The film is based on an old spec script written by Robert Rodriguez back in the mid-90’s. Screenwriters Alex Litvak and Michael Finch used that as a template with Rodriguez serving as producer and Nimrod Antal as director.

Predators literally drops the audience into the thick of things along with the protagonists. We watch Adrien Brody, as a no-nonsense mercenary, plummeting towards a dense jungle. He runs into an assortment of highly-trained soldiers and ruthless killers. They include a sniper for the Israel Defense Forces (Alice Braga), an enforcer for the Mexican drug cartels (Danny Trejo), a death row inmate (Walt Goggins), a Russian spetsnaz troop (former UFC fighter Oleg Taktarov), a member of a Sierra Leone death squad (Mahershalalhashbaz Ali), and a silent gangster for the Yakuza (Louis Ozawa Changchien). Topher Grace is the only one who sticks out like a sore thumb as a nerdy and seemingly harmless doctor.

They quickly realize they are stuck on an alien gaming preserve, being hunted by the Predators armed with advanced technology such as cloaking devices and cheesy infrared scanners.

Less than successful sequels generally verge too drastically from the previous picture. In such cases, a third film will go back to formula. Back to the Future was mainly about the love story between Marty McFly’s parents with time travel a secondary plot point. The sequel was all about time travel turning it into a cluttered and confusing mess. Though set in the Old West, Back to the Future III again focused on a love story involving Doc Brown. Predator 2 tried to change things up by placing the Predator into an urban setting. Predators returns them to the jungle in slightly different fashion.

Those of you who’ve seen the first Predator will find many familiar elements to the threequel. There’s a scaredy Latino woman and a big dude with an even bigger Gatling gun. One character challenges a Predator to a knife fight while another covers himself in mud. Composer John Debney borrows heavily from the musical cues of Alan Silvestri’s original score.

The film wastes no time in kicking off the action. There are no opening credits, no text crawl or exposition. It keeps things simple as well. You won’t even learn most of the characters’ names unless you read the end credits. They have no time for introductions and the audience doesn’t need them. They are fodder for the Predators so we are spared any lengthy back stories. Instead, the filmmakers keep the focus on the action as we get several great sequences. Hungarian director Nimrod Antal made his debut with Kontroll, following that up with the horror flick Vacancy and last year’s underrated Armored.

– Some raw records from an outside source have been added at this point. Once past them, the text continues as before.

ML-DFT (r2SCAN) predicts that NbNi4In (Cmce) has an estimated electronic band gap of 0.0 eV. ML-DFT (r2SCAN) predicts that the As impurity in Ir at T = 450 K has a grain boundary segregation free energy of -1.2 eV.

Surrogate-model predictions for real and hypothetical materials (not calculations)

When a single Zn ↔ V site swap in Zn3VI6 in P2_1/c (charge: 0) is calculated with ML-r²SCAN+U, the energy to exchange two nearby atoms is 1.11 eV.
We ran ML-DFT-r2SCAN on the Sn_Ti–Ti_Sn double antisite in HfTi2CuSnPd in Cmc2_1 (charge: 0) and found that its energy to exchange two nearby atoms is 1.41 eV.
When Cr and Ge on each other's sites in Cr3GeN in P-421m (charge: 0) is calculated with ML-DFT-r2SCAN, the energy to exchange two nearby atoms is 3.04 eV.
We ran ML-DFT-r2SCAN on the Nd–Ru antisite pair in Nd4Ir3RuO14 in Fd-3m (charge: 0) and found that its energy to exchange two nearby atoms is 3.32 eV.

Surrogate-model predictions for real and hypothetical materials:

La2Sc3V3Zn2 [R3m], (11-20) surface / ML-RPBE / Ead of H using RPBE -0.88 eV
Cu3SbSe4 [I-42m, #121], (1 1 0) surface / an ML model of the study of adsorption in HSE06 (starting from r2SCAN's structures) / ΔE_H* (HSE06) -0.18 eV
Th2Sc2C3 [C2/m, #12], (3 1 -1) surface / ML-RPBE / Ead of H using RPBE -0.91 eV
Cu2SnOSe2 [Imm2, #44], (1 0 1) surface / ML-RPBE / Ead of O using RPBE 1.92 eV
Ca2Ti2O3 [C2/m, #12], (3 1 -1) surface / an ML model of the study of adsorption in HSE06+D4 (starting from r2SCAN's structures) / H adsorption energy (HSE06+D4) -1.00 eV
FeMgSb6 [C2/m, #12], (1 0 -1) surface / an ML model of the study of adsorption in HSE06 (starting from r2SCAN+rVV10's structures) / HSE06 adsorption energy of CO -1.16 eV
iron monocarbide (FeC) [P-6m2, #187], (11-21) surface / ML-RPBE / CH3 adsorption energy using the revised PBE functional of Hammer, Hansen and Nørskov 0.35 eV
YNiLuS [P4/nmm], (001) surface / ML-r²SCAN / E_ads(H) from r2SCAN -0.30 eV
ZnAl4P4Te [R3m], (11-23) surface / an ML model of the study of adsorption in HSE06+D4 (starting from r2SCAN+rVV10's structures) / S adsorption energy (HSE06+D4) -0.70 eV
HfPtSi [Pnma], (210) surface / ML-r²SCAN / E_ads(C) from r2SCAN 2.37 eV
Ba2Rb4Co6I3 [P-6m2], (0001) surface / ML-r²SCAN / E_ads(Cl) from r2SCAN -2.06 eV
cadmium metagermanate (CdGeO3) [R-3, #148], (01-12) surface / ML-RPBE / Ead of H using RPBE -0.18 eV
BaLaNi4 [Pmmm, #47], (1 0 2) surface / an ML model of the study of adsorption in HSE06 (starting from r2SCAN's structures) / HSE06 adsorption energy of COOH -2.22 eV
Pr3Th4N7 [R3], (0001) surface / ML-RPBE / Ead of H using RPBE -0.83 eV
Ti9Pb6O10 [R3, #146], (2-1-13) surface / ML-RPBE / Ead of H using RPBE -0.35 eV
Ba8Pt4Au [Cm], (001) surface / an ML model of the study of adsorption in HSE06 (starting from r2SCAN's structures) / HSE06 adsorption energy of HCOO -2.99 eV
Y13Co2 [C2/m, #12], (0 0 1) surface / ML-r²SCAN / E_ads(H) from r2SCAN -1.20 eV
Mg8Ni7RuRh8In8 [I-4m2], (112) surface / ML-RPBE / Ead of N using RPBE -0.80 eV
TaCoSn [P3m1], (11-21) surface / ML-r²SCAN / r2SCAN Ead(NH3) -1.46 eV
ScBe2B12 [P4/mmm], (101) surface / ML-BEEF-vdW, on RPBE's structures / adsorption energy ΔE_H calculated with the BEEF-vdW functional -0.80 eV
Sc18Si6Ge3Bi4Pt2 [Cmmm, #65], (1 1 1) surface / ML-RPBE / COOH adsorption energy using the revised PBE functional of Hammer, Hansen and Nørskov -1.97 eV
VFe2 [I4/mmm, #139], (1 0 7) surface / ML-RPBE / Ead of O using RPBE -1.76 eV
Ti2Sn2O7 [C2/m, #12], (1 1 0) surface / an ML model of the study of adsorption in HSE06 (starting from r2SCAN's structures) / HSE06 adsorption energy of CO -0.30 eV
Sr8Pd5Au [I-4, #82], (1 0 0) surface / ML-RPBE / Ead of H using RPBE -0.34 eV
TiCo5C3 [C2/m, #12], (1 0 -1) surface / ML-r²SCAN / E_ads(O) from r2SCAN -0.99 eV
HfFeAl4 [Pmma, #51], (0 0 1) surface / ML-BEEF-vdW, on RPBE's structures / adsorption energy ΔE_H calculated with the BEEF-vdW functional -0.51 eV
Sr4Ge7Ir7Pd [P4/mbm, #127], (2 0 1) surface / ML-RPBE / Ead of O using RPBE -0.16 eV
La8Ag2Ga [C2/m], (131) surface / ML-RPBE / Ead of H using RPBE -0.78 eV
Co2TiSc [Pmmn], (100) surface / ML-RPBE / Ead of N using RPBE -1.83 eV
PdCu9Rh2 [I41/amd, #141], (2 1 0) surface / ML-BEEF-vdW, on RPBE's structures / adsorption energy ΔE_N calculated with the BEEF-vdW functional 0.50 eV
TaNi6Zn [Fm-3m, #225], (1 1 1) surface / ML-RPBE / Ead of N using RPBE -0.28 eV
fcc gallium, (1 1 1) surface / ML-RPBE / Ead of H using RPBE 0.45 eV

crystal  symmetry  method  surface energy γ [J m⁻²]
Hf4Cr4Si7(116)  I4/mmm, tetragonal  ML-r2SCAN meta-GGA  2.1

# Neural-network predictions for materials that may not exist (not first-principles results)

crystal	space group	case	method	remark	result
SrAc2S4	Pnma, #62	point defect V_Sr^{×}, Sr-rich	ML-r²SCAN	-	E_form 7.24 eV
TeAsH4N	Fmmm, #69	(133) slab	ML-RPBE	-	DFT-RPBE adsorption energy E_ads of H 0.57 eV
amorphous SiO2/HfO2 with a dipole layer of Ag oxide	-	-	ML-r²SCAN	a learned potential made the glass; this method failed a lab check; the HfO2 is largely crystalline	ΔVt -0.945 V
Si0.53Y0.29La0.18O1.77 glass	-	-	an ML model of a learned potential	-	dens. 4.00 g/cm3
amorphous Si0.62K0.25Sr0.13O1.495	-	-	ML-r2SCAN with HSE06's shift	a learned potential made the glass; this method failed a lab check	predicted optical band gap (Tauc) 5.96 eV
InIr2O6	Cmmm, #65	(110) slab	ML-r²SCAN	-	work function Φ 6.03 eV
AgAuInGaTe4	I-4, #82	temperature: 300 K	ML-r2SCAN+rVV10	-	monoisotopic lattice thermal conductivity 0.42 W/(m K)
film of Cu2ZnSiS4 (010) [Pmn21] on CdSe (10-10) [P63mc]	-	-	ML-r2SCAN+rVV10 with HSE06 band edges	-	band offset VBM(Cu2ZnSiS4) − VBM(CdSe) 0.28 eV
Sc4TlS2	Cmcm, #63	-	ML-r²SCAN	-	electrical resistivity at 300 K 79 μΩ·cm
bilayer RhBr3	-	-	ML-r2SCAN+rVV10	this method failed a lab check	work of adhesion (Wad) 0.227 J m⁻²
Al3Sc (111) on a Na2O (110) (antifluorite type) substrate	-	-	ML-r2SCAN+rVV10 with HSE06 band edges	-	n-type Schottky barrier height 0.12 eV
junction between Cd0.8125Zn0.1875Se and Ga0.4375In0.5625As, pseudomorphic on InP(001)	-	-	ML-HSE06+SOC	this method failed a lab check	band offset CBM(In0.5625Ga0.4375As) − CBM(Zn0.1875Cd0.8125Se) -0.09 eV
In7AsP6	Cmc21, #36	-	ML-r2SCAN+rVV10	-	electron effective mass m* 0.078 m_e
Ba4OSe3	Pmm2, #25	point defect Ba_Se, optimal growth conditions for forming the defect	ML-r2SCAN with HSE06 band edges	further charges may be stable	defect formation energy at mid-gap 0.73 eV
Mg2Fe5	P63/mmc, #194	-	ML-r²SCAN	-	bare plasma frequency ωpl 3.81 eV
Ca8Se6SO	Pmc21, #26	-	ML-r2SCAN and r2SCAN+rVV10	-	high-frequency dielectric constant 4.89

Antal directs in an old school fashion staying away from modern techniques like shaky cam and breakneck editing that only serve to confuse the action. Antal also forgoes heavy CGI, using it only as a way to accentuate practical effects. Predators was shot on location in Hawaii and the real jungles are a positive antithesis to the Day-Glo garishness of Pandora. The film is hard R too. It’s appropriately violent, but not overly gruesome.

Adrien Brody may seem an unlikely action hero. He’s not as physically imposing as Arnold, but he’s more than believable as a tough guy. The other actors do well in their roles as well with Topher Grace bringing some understated comic relief. Walt Goggins is also there for comic relief, but in an over-the-top fashion. His good ol’ boy character very similar to the one he played on The Shield. Laurence Fishburne chews up his scenes and spits them out in an all too brief role as a soldier who’s been on the planet a little too long.

Predators may not reinvent the wheel, but it didn’t need to. This is the kind of good, dumb fun that’s been lacking in today’s action film. The only missing ingredient would be quotable lines like, ”I ain’t got time to bleed,” and ”Stick around!”